Tuesday, February 27, 2018

Report on External Peer Review of DCAA Published

Last November, the Department of Defense, Office of Inspector General (OIG) issued a report on its latest peer review of the Defense Contract Audit Agency (DCAA). With respect to peer review ratings, audit organizations can receive a rating of 'pass', 'pass with deficiencies' or 'fail'. DCAA received a rating of 'pass with deficiencies'. DCAA's previous peer review rating was also 'pass with deficiencies'.

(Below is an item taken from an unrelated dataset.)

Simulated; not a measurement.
{"formula": "Cs2NaNpF6", "space_group": "Fm-3m", "property": "magnetic ground state among collinear orders", "method": {"name": "r²SCAN+U (U = 1 eV on Np)", "program": "dft", "known_error": "Our tests don't give its error for the magnetic order of a compound of Np or Pu, and it can choose the wrong order, or give one to a crystal that really has none."}, "notes": ["The moments are spins alone, and a site's is that within a sphere whose radius is about 0.4 of its atom's shortest bond.", "The values with spin–orbit coupling rest on a further run, with no atom moved and the spins started along c. All the others leave it out. A small change in an actinide's spin doesn't show that the coupling matters little.", "The moments on neptunium are the spins alone, without the orbital moment, which opposes the spin and is usually as large or larger. The real moments on neptunium, and their order, may be quite different, or they may vanish.", "With spin–orbit coupling a gap in r²SCAN+U is usually too narrow, so it needn't be nearer the real one than the gap without."], "caution": "Some of these results are doubtful; see the notes after them.", "values": {"magnetic_order": "ferromagnetic", "kind_of_order_is_decided_in_this_method": false, "net_moment_μB_per_formula_unit": 4.0, "magnetisation_T": 0.24, "site_moments_μB": {"Np": 3.43}, "with_spin_orbit": {"sizes_of_spin_moments_μB": {"Np": 3.3}, "net_spin_moment_μB_per_formula_unit": 3.88}, "without_it_on_the_same_k_points": {"sizes_of_spin_moments_μB": {"Np": 3.43}, "net_spin_moment_μB_per_formula_unit": 4.0}, "list_of_orders": [{"order": "parallel spins", "energy_meV_per_magnetic_atom": 0}, {"order": "spins opposed in 2/3 of the Np–Np pairs at 6.49 Å and 2/3 at 6.55 Å", "energy_meV_per_magnetic_atom": 0.0}, {"order": "spins opposed in none of the Np–Np pairs at 6.49 Å and all at 6.55 Å", "energy_meV_per_magnetic_atom": 0.1}, {"order": "spins opposed in 2/3 of the Np–Np pairs at 6.49 Å and 1/3 at 6.55 Å", "energy_meV_per_magnetic_atom": 0.1}]}, "structure": {"cell": {"a": 9.224}, "sites": [["Cs", "8c", 0.25, 0.25, 0.25], ["Na", "4a", 0, 0, 0], ["Np", "4b", 0.5, 0.5, 0.5], ["F", "24e", 0.25, 0, 0]], "relaxed_in": "r²SCAN+U (U = 1 eV on Np)", "starting_structure": "a calculated one from the Alexandria database"}, "ground_state": {"method": "r²SCAN+U", "program": "dft", "energy_above_hull_meV_per_atom": 6}, "notes_on_the_results": {"notes": ["By their coarse meshes of k-points, the list's energies can be several meV off.", "The lowest orders that were compared lie within 1 meV per magnetic atom of each other, so in this method the crystal would order only below about 10 K, if at all, unless other pairs of spins couple more strongly.", "The magnetic order is undecided, since the lowest states are too close to rank with confidence. One of them has opposed spins and no net moment, and the values are for another.", "This is the lowest state found from four collinear starts. The list's distances and energies, per Np, are from rougher runs with fewer k-points, on the structure relaxed from parallel spins. With the full k-points, and relaxed only where that promised a gain, the best other state lies within 0.1 meV per Np of it. The gap depends on the order: in r²SCAN+U and on the same k-points, another state, with opposed spins and no net moment, has a gap that is 0.07 eV wider.", "An order of the f orbitals strains the crystal by up to 0.9% and shifts atoms by up to 0.05 Å, which is averaged out in the structure that is given.", "The electrons with a U may settle in several states, and this is the lowest that a search found in this cell. The orbitals with a U have less symmetry than the starting structure, and the atoms were free to follow. A run that starts from free atoms' orbitals, with high parallel spins, ends instead in another insulating state. That lies 41 meV per atom above the lowest state that a search of the orbitals finds, with both on a starting guess that a learned potential had relaxed and DFT hadn't."]}}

DCAA agreed with the 'pass with deficiencies' opinion and overall conclusions on the documentation and evidence deficiencies. However, DCAA disagreed that the reporting, supervision, and professional judgment deficiencies rose to the level of a system-reportable deficiency. DCAA noted that the OIG overstated the conclusions by citing the same finding under several deficiencies. For example, the OIG cited one assignment for a lack of evidence to an audit position but took the same deficiency and cited DCAA for supervision, reporting, and professional judgment deficiencies.

DCAA agreed to take corrective action that focused on specific findings but since the Agency did not consider the deficiencies to be systemic, that is, widespread throughout the Agency, did not generally agree with OIG recommendations that called for massive Agency-wide re-training efforts.

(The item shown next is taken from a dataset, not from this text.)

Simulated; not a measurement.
{"formula": "Ca2La2MgTi3O12", "space_group": "P2_1/c", "property": "relaxed structure and formation energy", "method": {"name": "r²SCAN", "program": "dft", "known_error": "On oxides and halides in our tests, it missed measured formation enthalpies by 0.07 eV per atom and volumes by 1% on average. Its competing phases and elements may have used any of our builds. Put on one zero, their energies agreed within 0.13 meV per atom in nine of ten, but about one magnetic run in fifty ended in another state."}, "notes": ["A learned potential took the relaxation's first steps, and DFT finished it. No distortion of lower symmetry was looked for, except any that an order of spins or orbitals brings, so the crystal may be unstable against one.", "The hull is built from a list of measured and predicted phases of these elements, in the same method. Most of those were relaxed by a learned potential and then loosely by DFT, which in a few left the potential's cell as it was.", "In our tests the cohesive energies of 22 transition metals missed by 0.4 eV per atom on average, and a compound carries its elements' errors in proportion.", "A label such as Ti1 counts that element's sites, in the structure's order.", "The relaxed crystal is itself among the listed phases, one from the Materials Project.", "The gap in r²SCAN is typically 20 to 30% too narrow, by our tests."], "values": {"formation_energy_eV_per_atom": -3.484, "energy_above_hull_meV_per_atom": 23, "cohesive_energy_eV_per_atom": 6.58, "band_gap_eV": 2.4, "gap_is_direct": true, "least_direct_gap_eV": 2.4, "density_g_per_cm3": 5.1, "volume_Å3_per_atom": 11.68, "magnetic_order": "none", "dimensions_of_bonding": 3, "is_polar": false, "nearest_neighbours_Å": {"Ti–O": 1.91, "Mg–O": 1.98, "La–O": 2.3, "Ca–O": 2.36}, "neighbours": {"Ca": "8 O at 2.36 to 2.71 Å [2 more O at 3.14 Å]", "La": "10 O at 2.30 to 3.06 Å [1 more O at 3.22 Å]", "Mg": "6 O (2 at 1.98, 2 at 1.99 and 2 at 2.14 Å) [MgO₆ octahedron]", "Ti1 and Ti2": "6 O at 1.91 to 2.04 Å [TiO₆ octahedron, angles 87 to 93°]", "O1": "2 Mg at 1.98 and 1.99 Å (155° apart) and 3 La (1 at 2.30, 1 at 2.61 and 1 at 2.66 Å)", "O2": "1 Ti at 1.91 Å, 1 Mg at 2.14 Å and 4 La (2 at 2.44 to 2.61 and 2 at 2.99 to 3.06 Å)", "O3": "2 Ti at 1.95 and 2.04 Å (155° apart), 2 La at 2.53 and 2.75 Å and 1 Ca at 2.71 Å", "O4": "2 Ti at 1.93 and 2.01 Å (157° apart), 2 Ca at 2.42 and 2.57 Å and 1 La at 2.94 Å", "O5": "2 Ti at 1.94 and 1.96 Å (153° apart) and 2 Ca at 2.36 and 2.45 Å", "O6": "2 Ti at 1.98 and 1.99 Å (155° apart) and 3 Ca (1 at 2.39, 1 at 2.57 and 1 at 2.67 Å)"}, "shortest_distances_of_other_pairs_Å": {"Ca–Ti": 3.14, "La–Mg": 3.19, "La–Ti": 3.34, "La–La": 3.71, "Ti–Ti": 3.79, "Ca–Ca": 3.79, "Mg–Mg": 3.88, "Mg–Ti": 3.99}, "lowest_mixture_of_other_formulas": [{"formula": "CaTiO3", "space_group": "Pnma", "share_of_atoms": 0.5, "formation_energy_eV_per_atom": -3.447, "structure_is_from": "the Materials Project"}, {"formula": "La2MgTiO6", "space_group": "P2_1/c", "share_of_atoms": 0.5, "formation_energy_eV_per_atom": -3.567, "structure_is_from": "the Materials Project"}], "energy_above_that_mixture_meV_per_atom": 23}, "structure": {"cell": {"a": 15.545, "b": 5.456, "c": 5.51, "beta": 90.12}, "sites": [["Ca", "4e", 0.379, 0.007, 0.5423], ["La", "4e", 0.1189, 0.5097, 0.9731], ["Mg", "2a", 0, 0, 0], ["Ti", "2b", 0.5, 0, 0], ["Ti", "4e", 0.2565, 0.0019, 1.0089], ["O", "4e", 0.0172, 0.7063, 0.2061], ["O", "4e", 0.1357, 0.0672, 0.0083], ["O", "4e", 0.2364, 0.718, 0.2147], ["O", "4e", 0.2768, 0.215, 0.2823], ["O", "4e", 0.3786, 0.5797, 0.4787], ["O", "4e", 0.4799, 0.2124, 0.2876]], "relaxed_in": "r²SCAN", "before_relaxation": {"source": "a calculated one from the Alexandria database", "space_group": "P2_1/c", "cell": {"a": 15.655, "b": 5.494, "c": 5.587, "beta": 90.04}, "sites": [["Ca", "4e", 0.3799, 0.0063, 0.5395], ["La", "4e", 0.1193, 0.5121, 0.9603], ["Mg", "2a", 0, 0, 0], ["Ti", "2b", 0.5, 0, 0], ["Ti", "4e", 0.2553, 0.0062, 0.9861], ["O", "4e", 0.0194, 0.6998, 0.2001], ["O", "4e", 0.1354, 0.0741, 0.017], ["O", "4e", 0.2342, 0.7125, 0.2191], ["O", "4e", 0.2768, 0.2141, 0.2921], ["O", "4e", 0.3783, 0.5804, 0.4811], ["O", "4e", 0.4798, 0.2134, 0.2867]]}}, "notes_on_the_results": {"notes": ["Through its 8 O, Ca shares faces with 2 Ti, edges with 3 Ca, 1 La and 4 Ti, and corners with 4 Ca, 2 La and 2 Ti. Through its 10 O, La shares faces with 2 La, 2 Mg and 2 Ti, edges with 1 Ca, 3 La, 2 Mg and 2 Ti, and corners with 2 Ca and 6 La. Through its 6 O, Mg shares faces with 4 La, edges with 4 La, and corners with 4 Mg (Mg–O–Mg 155°) and 2 Ti. Through its 6 O, Ti1 shares faces with 2 Ca, edges with 4 Ca, and corners with 2 Ca and 6 Ti (Ti–O–Ti 153 to 155°). Through its 6 O, Ti2 shares faces with 1 Ca and 2 La, edges with 2 Ca and 2 La, and corners with 1 Ca, 1 Mg and 5 Ti (Ti–O–Ti 153 to 157°).", "The formation energy is relative to fcc Ca, double hcp La, hcp Mg, ω-Ti (lower in r²SCAN than its usual form) and O₂ molecules.", "Another structure of this formula, one from the Materials Project in space group P1, lies 9 meV per atom below the crystal. That structure has a formation energy of −3.493 eV per atom and 11.7 Å³ per atom, and is listed with 20 atoms in its primitive cell. On its own mesh of k-points, that structure's gap is 2.7 eV in r²SCAN.", "No moments survive from a start with parallel spins.", "The band gap is direct, at Γ."]}, "run_times": {"relaxation_and_ground_state": ["The learned potential PET-MAD, first guess at the structure, which DFT may not use (40 atoms): 16 s on 4 vCPUs (AMD EPYC).", "r²SCAN single point, 2 runs (40 atoms): 12 s (18 k-points, spin-polarised) and 20 s (100 k-points) on 16 vCPUs (AMD EPYC).", "r²SCAN relaxation (40 atoms, 18 k-points, 7 steps): 14 s on 16 vCPUs (AMD EPYC).", "r²SCAN single point with band energies, 2 runs (40 atoms, 18 k-points): 9 s (bands at 15 k-points) and 16 s (bands at 55 k-points) on 16 vCPUs (AMD EPYC).", "Together these used 20 vCPU-minutes."]}}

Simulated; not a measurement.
{"formula": "Sr3B2N4", "space_group": "P2_12_12_1", "property": "relaxed structure and formation energy", "method": {"name": "r²SCAN", "program": "dft", "known_error": "On compounds other than oxides and halides in our tests, it missed measured formation enthalpies by 0.06 eV per atom and volumes by 1.6% on average. Its competing phases and elements may have used any of our builds. Put on one zero, their energies agreed within 0.13 meV per atom in nine of ten, but about one magnetic run in fifty ended in another state."}, "notes": ["A learned potential took the relaxation's first steps, and DFT finished it. No distortion of lower symmetry was looked for, except any that an order of spins or orbitals brings, so the crystal may be unstable against one.", "The hull is built from a list of measured and predicted phases of these elements, in the same method. Most of those were relaxed by a learned potential and then loosely by DFT, which in a few left the potential's cell as it was.", "A label such as Sr1 counts that element's sites, in the structure's order.", "The formation energy is relative to fcc Sr (ferromagnetic in r²SCAN, unlike the real metal; the moments lower that metal by about 8 meV per Sr atom), α-rhombohedral B and N₂ molecules.", "The gap in r²SCAN is typically 20 to 30% too narrow, by our tests."], "values": {"formation_energy_eV_per_atom": -1.288, "energy_above_hull_meV_per_atom": 0, "cohesive_energy_eV_per_atom": 5.39, "band_gap_eV": 3.27, "gap_is_direct": false, "least_direct_gap_eV": 3.32, "density_g_per_cm3": 3.86, "volume_Å3_per_atom": 16.29, "magnetic_order": "none", "dimensions_of_bonding": 3, "is_polar": false, "nearest_neighbours_Å": {"B–N": 1.33, "Sr–N": 2.53}, "neighbours": {"Sr1": "6 N at 2.67 to 2.77 Å [SrN₆ octahedron, angles 80 to 100°]", "Sr2": "6 N (4 at 2.53 to 2.66 and 2 at 3.00 to 3.01 Å) and 2 B at 2.76 and 2.77 Å [1 more B at 3.07 Å]", "Sr3": "5 N at 2.55 to 2.88 Å and 2 B at 2.72 and 2.79 Å [1 more B at 2.90 Å]", "B1 and B2": "2 N at 1.33 to 1.35 Å (169 to 174° apart)", "N1, N2 and N3": "1 B at 1.33 to 1.34 Å and 4 Sr at 2.53 to 3.01 Å", "N4": "1 B at 1.35 Å and 5 Sr at 2.55 to 3.00 Å"}, "shortest_distances_of_other_pairs_Å": {"Sr–Sr": 3.78}, "lowest_mixture_of_other_formulas": [{"formula": "Sr3BN3", "space_group": "P4/mmm", "share_of_atoms": 0.778, "formation_energy_eV_per_atom": -1.109, "structure_is_by_analogy": true}, {"formula": "BN", "space_group": "P6_3/mmc", "share_of_atoms": 0.222, "formation_energy_eV_per_atom": -1.379, "structure_is_from": "the Materials Project"}], "energy_above_that_mixture_meV_per_atom": -119}, "measured": ["Measured on Sr3B2N4 (α, cubic, Im-3m): density 3.8 g/cm³ (calculated from X-ray cell)."], "structure": {"cell": {"a": 3.972, "b": 10.709, "c": 13.785}, "sites": [["Sr", "4a", 0.0979, 0.1892, 0.3866], ["Sr", "4a", 0.1464, 0.4545, 0.8282], ["Sr", "4a", 0.2187, 0.344, 0.0926], ["B", "4a", 0.0906, 1.0001, 0.0207], ["B", "4a", 0.239, 0.1364, 0.7602], ["N", "4a", 0.0804, 0.3953, 0.4952], ["N", "4a", 0.0925, 0.2461, 0.7425], ["N", "4a", 0.1375, 0.9755, 0.2843], ["N", "4a", 0.2074, 0.1166, 0.0372]], "relaxed_in": "r²SCAN", "before_relaxation": {"source": "a calculated one from the Open Quantum Materials Database", "space_group": "P2_12_12_1", "cell": {"a": 3.963, "b": 10.685, "c": 13.75}, "sites": [["Sr", "4a", 0.0969, 0.1876, 0.3868], ["Sr", "4a", 0.1459, 0.4574, 0.8278], ["Sr", "4a", 0.2241, 0.3434, 0.0922], ["B", "4a", 0.0945, 1, 0.021], ["B", "4a", 0.2389, 0.14, 0.7603], ["N", "4a", 0.079, 0.3945, 0.4945], ["N", "4a", 0.0894, 0.2499, 0.7415], ["N", "4a", 0.1366, 0.9728, 0.2849], ["N", "4a", 0.2157, 0.1169, 0.037]]}}, "notes_on_the_results": {"notes": ["Through its 6 N, Sr1 shares edges with 6 Sr, and corners with 6 Sr (Sr–N–Sr 90 to 165°). Through its 6 N, Sr2 shares edges with 6 Sr, and corners with 8 Sr (Sr–N–Sr 90 to 174°). Through its 5 N, Sr3 shares edges with 4 Sr, and corners with 10 Sr (Sr–N–Sr 94 to 174°). That count leaves out B.", "Another structure of this formula, one from the Materials Project in space group Pm-3m, lies 7 meV per atom above the crystal.", "The relaxed crystal is itself among the listed phases, one from OQMD.", "No moments survive from a start with parallel spins.", "The band gap is indirect, from a point near k = (0.27, 0.34, 0.01) to Γ. The least direct gap lies at Γ. Here k is in the reciprocal axes of the conventional cell."]}, "run_times": {"relaxation_and_ground_state": ["The learned potential PET-MAD, first guess at the structure, which DFT may not use (36 atoms): 12 s on 4 vCPUs (AMD EPYC).", "r²SCAN single point, 2 runs (36 atoms): 13 s (72 k-points) and 19 s (20 k-points, spin-polarised) on 16 vCPUs (AMD EPYC).", "r²SCAN relaxation (36 atoms, 20 k-points, 5 steps): 16 s on 16 vCPUs (AMD EPYC).", "r²SCAN single point with band energies, 4 runs (36 atoms, 20 k-points): from 16 s (bands at 21 k-points) to 39 s (bands at 65 k-points) on 16 vCPUs (AMD EPYC), summing to 93 s.", "Together these used 38 vCPU-minutes."]}}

The OIG disagreed with the scope of DCAA's corrective action plan is some cases and left those findings 'open' in an unresolved state. You can download and read the full Peer Review report from either the OIG's website or the DCAA website.

Now comes Senator McCaskill in her position as Ranking Member of the Senate Committee on Homeland Security and Governmental Affairs asking DCAA to explain their inadequate responses to the OIG's peer review recommendations. In a February 5th letter to DCAA, McCaskill requested DCAA to explain why it did not agree with the OIG's recommendations and specifically, why it did not agree to "implement broader reforms in order to avoid a recurrence of these or similar problems". McCaskill wants DCAA to address the following questions:

  1. Why does DCAA believe that these flawed audits indicated the need to improve the performance of audit staff, but not the performance of the supervisors reviewing the work of those staff members?
  2. Why does DCAA believe that the deficiencies which led to flawed audits in four offices do not point to the need for additional training agency-wide?

You can read Senator McCaskill's letter here. We'll report on DCAA's response to the letter if we ever get a copy.